Very strange random network cable unplugged problem! (NOT UNPLUGGED)

bail3yz

Reputable
Sep 30, 2014
3
0
4,520
I run an IPCOP router with 8 servers. (5 win2k8 and 4 win2k3)

Recently I added a new server (win2k8), and ever since then 3 of the win2k3 servers randomly go offline with network cable unplugged error. All 3 servers that this happen to have the same hardware. M5A99X EVO Motherboard, using onboard lan Realtek 8111E.

Originally I thought it was the router being overloaded or something, but every other server / comp is fine.

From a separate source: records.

compound	space group	case	functional	negative of the reaction energy for H₂O uptake [eV per molecule]	first-step H₂O uptake by mass [%]
spinel Cr₂MgS₄	-	species: H2O	r2SCAN+rVV10	0.87	14.0
tetragonal In₃Zn₂Cu₃S₈	P-4	species: H2O, start: crystal	DFT-r2SCAN	0.65	0.0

DFT results

[vdW-DF-cx+SOC] Fe6ZnGe (space group P4/mmm): net magnetic moment = 1.75 μB/atom
[HISS] AlNi2Fe2 (space group R-3m): volume = 12.0 Å³/atom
First-principles data

At the PBEsol level, a Mn_Fe center in Fe4VTa [F-43m, No. 216] (1 out of 16) (remark: doubtful) shows an a of 6.574 Å, an average bond length at the dopant site (6 nearest neighbors) of 2.314 Å and a change in cell volume per atom of -0.064 %.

Once one of the affected servers goes into "network cable unplugged" mode, only way I can make it work is disable/enabling the LAN connection. Unplugging / replugging the cable does nothing. Plugging into a new network also does nothing. IPs on the servers are set statically and DHCP leases last a week. Problem occurs randomly, up to every few hours, so its not related to DHCP.

When it does occur, I can still ping 127.0.0.1. Both amber and green lights are on on the network card. Light is also on on the switch. During troubleshooting I replaced all cables and switches (just incase).

I updated all bios and drivers.
I have another server win2k8, with the same hardware that doesnt have this problem.

I am not sure how adding a new server to the network could possibly cause this problem. If relevant the new server hosts VMs (30), so it has 30 Macs and 30 IPs.

My only idea now is that maybe win2k3 + this network card do some network mapping and theres some sort of bug? My next plan is to upgrade them to win2k8 or add a PCI network card. But I am curious if anyone has experienced anything similar.

Lastly, I also tried to manually set speed/duplex, and disabled all power/green settings. No luck.

Any suggestions?
 
Solution
I believe I fixed it. Not entirely sure exactly what happened, but it turns out winsock was corrupted on those 3 servers.
Since those 3 servers had same OS + network card + driver, my guess is somehow when I added the new server, there was an IP conflict or something strange that corrupted winsock on those specific setups.

netsh winsock catalog reset

seems to have solved it, and hopefully bios/driver updates prevent it from occurring again in the future.
The only external things I can think of are heat and/or power. You've added to both. Assuming you have everything on UPS's maybe you are overloading one of them and/or heat from new server has pushed you into a problem area. But I don't know why that last would affect the other machines at the same time unless the extra heat is affecting the UPS. Try the new server on a different electrical outlet in another room maybe and see what happens.
 

bail3yz

Reputable
Sep 30, 2014
3
0
4,520


I run hwmonitor on the servers and heat is lower than normal. (its getting cold here now lol).

I have the servers on UPSs but the load for the 3 servers that are experiencing this problem didn't change, new server is in a different room + different UPS.


 

bail3yz

Reputable
Sep 30, 2014
3
0
4,520
I believe I fixed it. Not entirely sure exactly what happened, but it turns out winsock was corrupted on those 3 servers.
Since those 3 servers had same OS + network card + driver, my guess is somehow when I added the new server, there was an IP conflict or something strange that corrupted winsock on those specific setups.

netsh winsock catalog reset

seems to have solved it, and hopefully bios/driver updates prevent it from occurring again in the future.
 
Solution